[LLVMdev] Bug 16257 - fmul of undef ConstantExpr not folded to undef

[Oleg Ranevskyy]

Hi Duncan,

I looked through the IEEE standard and here is what I found:

*6.2 Operations with NaNs*
/"For an operation with quiet NaN inputs, other than maximum and minimum 
operations, if a floating-point result is to be delivered the result 
shall be a quiet NaN which should be one of the input NaNs"/.

*6.2.3 NaN propagation*
/"An operation that propagates a NaN operand to its result and has a 
single NaN as an input should produce a NaN with the payload of the 
input NaN if representable in the destination format"./

Floating point add propagates a NaN. There is no conversion in the 
context of LLVM's fadd. So, if %x in "fadd %x, -0.0" is a NaN, the 
result is also a NaN with the same payload.

As regards "fadd %x, undef", where %x might be a NaN and undef might be 
chosen to be (probably some different) NaN, and a possibility to fold 
this to a constant (NaN), the standard says:
/"If two or more inputs are NaN, then the payload of the resulting NaN 
should be identical to the payload of one of the input NaNs if 
representable in the destination format. *This standard does not specify 
which of the input NaNs will provide the payload*"/.

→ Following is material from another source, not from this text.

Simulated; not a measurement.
{"formula": "KBr", "space_group": "Fm-3m", "property": "the optical frequencies, with the atoms that move in each", "method": {"name": "lattice dynamics at Γ, starting from the crystal as relaxed in PBE0", "program": "our DFT code", "run_in": "PBE0", "as_run": ["Our DFT code calculated the vibrations at Γ by perturbation theory in PBE0, for the relaxed crystal."], "in_general": "The harmonic frequencies at the zone centre of the primitive cell are calculated in the ground state's own method and magnetic order, for a metal or an insulator. They leave out the longitudinal shift, anharmonicity and the rest of the zone, so they can't show that a crystal is stable. Against 15 or more crystals' measurements, r²SCAN's and HSE06's highest frequency was typically 2 or 3% off, more if soft. Our DFT code gives the force constants, or VASP the forces on displaced atoms, from which our own scripts take them. The scripts impose the crystal's symmetry and the acoustic sum rule, and find the modes."}, "notes": ["Our DFT code calculated the vibrations at Γ by perturbation theory in PBE0, for the relaxed crystal."], "values": {"lowest_optical_vibration_at_Γ_in_cm⁻¹": 105, "highest_vibration_at_Γ_without_the_longitudinal_shift_in_cm⁻¹": 105}, "structure": {"cell": {"a": 6.661}, "sites": [["K", "4a", 0, 0, 0], ["Br", "4b", 0.5, 0.5, 0.5]], "relaxed_in": "PBE0", "starting_structure": "a measured one from the Crystallography Open Database"}, "notes_on_the_results": {"notes": ["Optical vibrations at Γ in cm⁻¹: 105 (×3). Its kinetic energy is 67% K and 33% Br. In a polar crystal these are the transverse frequencies.", "Each element's frequency in cm⁻¹, if one of its atoms moved in every primitive cell, all in step, with the other atoms held, as a root mean square over sites and directions: K 86 and Br 60. The root mean square of all the frequencies at Γ, with the three acoustic ones as zero, is 74 cm⁻¹."]}, "run_times": {"this_calculation": ["Our DFT code, PBE0 DFPT Γ-point phonons with their ground state (2 atoms, 5×5×5 k-mesh): 42 s on 16 vCPUs (Intel Xeon)."]}}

Thus, this makes it possible to fold "fadd %x, undef" to a NaN. Is this 
right?

Oleg

On 01.09.2014 10:04, Duncan Sands wrote:
> Hi Oleg,
>
> On 01/09/14 15:42, Oleg Ranevskyy wrote:
>> Hi,
>>
>> Thank you for your comment, Owen.
>> My LLVM expertise is certainly not enough to make such decisions yet.
>> Duncan, do you have any comments on this or do you know anyone else 
>> who can
>> decide about preserving NaN payloads?
>
> my take is that the first thing to do is to see what the IEEE standard 
> says about NaNs.  Consider for example "fadd x, -0.0". Does the 
> standard specify the exact NaN bit pattern produced as output when a 
> particular NaN x is input?  Or does it just say that the output is a 
> NaN?  If the standard doesn't care exactly which NaN is output, I 
> think it is reasonable for LLVM to assume it is whatever NaN is most 
> convenient for LLVM; in this case that means using x itself as the 
> output.
>
> However this approach does implicitly mean that we may end up not 
> folding floating point operations completely deterministically: 
> depending on the optimization that kicks in, in one case we might fold 
> to NaN A, and in some different optimization we might fold the same 
> expression to NaN B.  I think this is pretty reasonable, but it is 
> something to be aware of.
>
> Ciao, Duncan.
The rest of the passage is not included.